Leith is a good 20-min walk from the top of Leith Walk, or you can take one of the many buses which head that way. Near the top of Leith Walk is a statue of Sherlock Holmes, whose creator, Sir Arthur Conan Doyle, lived in nearby Leith.
Leith Walk leads from Princes Street down to the port of Leith, which has a distinct flavour all of its own. There has been a settlement here for over 800 years and the harbour has been used commercially since Edward I captured Berwick for England in 1296. Leith became a burgh in its own right in 1833 and only became integrated into the city of Edinburgh in 1920. In its heyday, Leith was Scotland's major port. Ships exported coal, salt, fish, paper, leather and local ale and returned with grain, timber, wine and foreign delicacies, from Northern Europe and as far afield as North America and Australia.
Up until the 1950s, Leith and nearby GrantonGranton supported large deep-sea fishing fleets and were landing thousands of whales every year. Between the two ports the shoreline was lined with shipyards, dry docks, breaking yards and repair yards. When the fishing and shipping trade decanted south, the heart was ripped out of Leith. Much of its old centre was replaced with grim housing schemes and the port area fell into decay. However, the old port's fortunes have changed in recent years and Leith has been turned around. Millions have been spent on restoring many of its fine historic buildings, and it is now one of the best parts of the city for eating and drinking, with scores of fashionable restaurants, bistros and bars. At the same time private developers have been converting old warehouses and office buildings into expensive dockside flats.
The old port still has its rough edges, and you'll need to be careful after dark, but it's worth a visit, especially The Shore, the road which follows the last stretch of the Water of Leith before it reaches the Firth of Forth. In the adjoining streets are some of the most notable buildings to have been given a face-lift, such as the old Customs House on Commercial Street, Trinity House on Kirkgate and the former Town Hall on Constitution Street. Set back from The Shore is Lamb's House, a well-preserved Renaissance house, which was the home of Andro Lamb, the merchant with whom Mary, Queen of Scots spent her first night on her return to Scotland in 1561. It is now used as an old people's day centre.

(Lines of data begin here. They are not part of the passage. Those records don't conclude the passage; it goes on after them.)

Q: What does PET-MAD-S 1.6 (machine-learned potential) give for zinc-blende silicon carbide (-2% uniaxial strain along [110])?
A: The ΔE vs. the undeformed cell is 5.755 meV per atom and the uniaxial stress σ (positive in tension) is -8.936 GPa.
Calculated properties

## otherwise H-terminated Si(001)-(2×1) with rebonded SB steps, reaction Si2H6(g) → SiH3* + SiH3* (dissociative adsorption) at two neighbouring rebonded atoms at a step's foot (bare Ge and bare Ge), 4.73 nm² cell
r2SCAN+rVV10 results
length of the shorter of the two newly formed Si–Ge bonds in the product: 2.38 angstrom
length of the longer of the two newly formed Si–Ge bonds in the product: 2.39 angstrom

## otherwise chlorine-terminated Ge(001) 2x1 surface, reaction SiHCl3(g) → SiHCl2* + Cl* (dissociative adsorption) at the two atoms of one dimer (bare Ge and bare Ge), 2.56 nm² cell
r2SCAN+rVV10 results
r(Si-Ge), bond formed, in the product geometry: 2.40 angstrom
r(Cl-Ge), bond formed, in the product geometry: 2.17 angstrom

Computed values

r²SCAN molecular dynamics run on α-cristobalite SiO2(101) with 4.9 OCH3 per nm², recoil ejection of CH3 from the surface, kick along the outward normal to the group CH3 as a whole, which has 1 C-O bond to the surface and whose C lies 1.02 Å below the highest atom, 1.63 nm² cell at 0 K (remark: not checked against measurements) finished: estimated outward kinetic energy of the ejected CH₃ after a recoil of 6.186 eV = 0.09 eV, estimated outward kinetic energy of the ejected CH₃ after a recoil of 6.608 eV = 0.78 eV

Q: What does HSE06 give for monoclinic V-Cu-Au compound V₁₀CuAu [C2/m] (+1.5% [010]/[100] shear strain)?
A: The theoretical band gap Eg is 0.00 eV.

Q: What does rev-vdW-DF2 give for YOCl [Pmmn]?
A: The E_f is -3.28 eV per atom.
Experimentally, YOCl (P4/nmm) has a formation enthalpy of -1020 kJ/mol, or -3.53 eV/atom (powder, 298 K, oxide melt drop solution calorimetry).

Q: What does r2SCAN give for AlCTa₂ MAX phase [P6₃/mmc]?
A: The theoretical band gap Eg is 0.00 eV.
Measurements on it find a band gap of 0 eV (211 MAX phase, a metal, no gap).

Q: What does r²SCAN-L give for cubic strontium tin selenide SrSnSe₃ [Pm-3m]?
A: The atomic volume is 29.5 Å³/atom.

Q: What does r2SCAN give for NaAlSe2 [I-42d]?
A: The hole effective mass (harmonic mean over directions) is 0.640 mₑ.

Task: estimate the LDA result for monoclinic indium gallium aluminum arsenide InGa₅Al₂As₈ [C2] (external pressure of 3 GPa).
Answer: theoretical Eg^dir 0.674 eV

Q: What does PBEsol give for monoclinic IKO₃ [P2₁/m]?
A: The frequency of the lowest Γ-point optical mode (negative values denote imaginary frequencies) is 40.13 cm⁻¹, the mean electronic dielectric constant ε∞ is 3.215 and the mean long-wavelength refractive index is 1.793.
Measurements on IKO3 (triclinic, P1) find a refractive index of 1.828 (single crystal, at 500 nm, middle principal value).

Q: What does LDA give for MgRh4CoGa2 [P4/mmm]?
A: The atomic volume is 12.9 Å³/atom.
{"formula": "ordered In0.6Ga0.4Te(001) surface", "sg": "No. 139", "case": "15.0-Å-thick slab", "xc": "DFT-HSE06", "density of states within about 0.2 eV of the Fermi energy [states/eV per atom]": 0.384}
{"formula": "Sr2NiCuP2", "sg": "P-6m2", "case": "(11-20) surface, 4.0 Å film", "xc": "DFT-PBEsol", "density of states within about 0.2 eV of the Fermi energy [states/eV per atom]": 0.729}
DFT results

- PdSrGe (P2_13, no. 198): r²SCAN energy of formation -0.80 eV/atom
DFT results

formula; space group; system; method; remark; result
LiAg2; P-3m1; Cd substituting for Li, 1 in 9; PBE+D4; -; electronic DOS in a window of about ±0.4 eV centered on the Fermi energy 0.267 states/eV per atom
AgCuAl3; P3m1; (11-20) surface plane, slab thickness = 4.2 Å; LDA; -; work function φ 4.60 eV
Pt8Si3Ge; P4/mmm; -; GGA-PBE; -; volume 16.1 A^3/atom
cadmium metastannate (CdSnO3); R32; -; GGA-PBEsol; -; "lattice constant a 5.581 Å; c lattice constant 14.42 Å"
MoCrSi2; P21; (001) surface plane, slab thickness = 14.1 Å; r²SCAN+rVV10; -; electronic DOS in a window of about ±0.2 eV centered on the Fermi energy 0.767 states/eV per atom
TiWAs2; Imm2; v_{As}× (next to 2 Ti and 4 W), in-plane biaxial strain of +1%, (010)-oriented ({100} in the tetragonal setting), supercell size 36 atoms, elemental reference states; vdW-DF2; doubtful: it includes the strain energy of another functional's geometry; formation energy E_f 2.18 eV
Ga5AlP3N3; Cm; -; SevenNet-l3i5 (machine-learned potential); -; "GH 37.49 GPa; aggregate Young's modulus Y (VRH) 97.87 GPa; maximum zone-centre phonon frequency ω_max of the modelled cell 476.4 cm-1; ΔH_mix relative to Ga5AlN6 (Cm) and Ga5AlP6 (Cm) 238.0 meV/atom; Poisson's ratio (Hill) 0.305; Vickers hardness (empirical model) 5.661 GPa"
TiWAl6; P4/mmm; -; LDA; -; electronic DOS in a window of about ±0.4 eV centered on the Fermi energy 0.356 states/eV per atom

Britannia, Former Royal Yacht
Leith's main attractions is the Royal Yacht Britannia, which is now moored at its own purpose-built Ocean Terminal, complete with swanky restaurants, bars and shops. The old ship is well worth visiting, despite the rather steep entrance charge, and a genuine and fascinating insight into the lives of the royals. It's like stepping into a 1950s time warp and you'll be amazed (or appalled) at the sheer ordinariness of it all.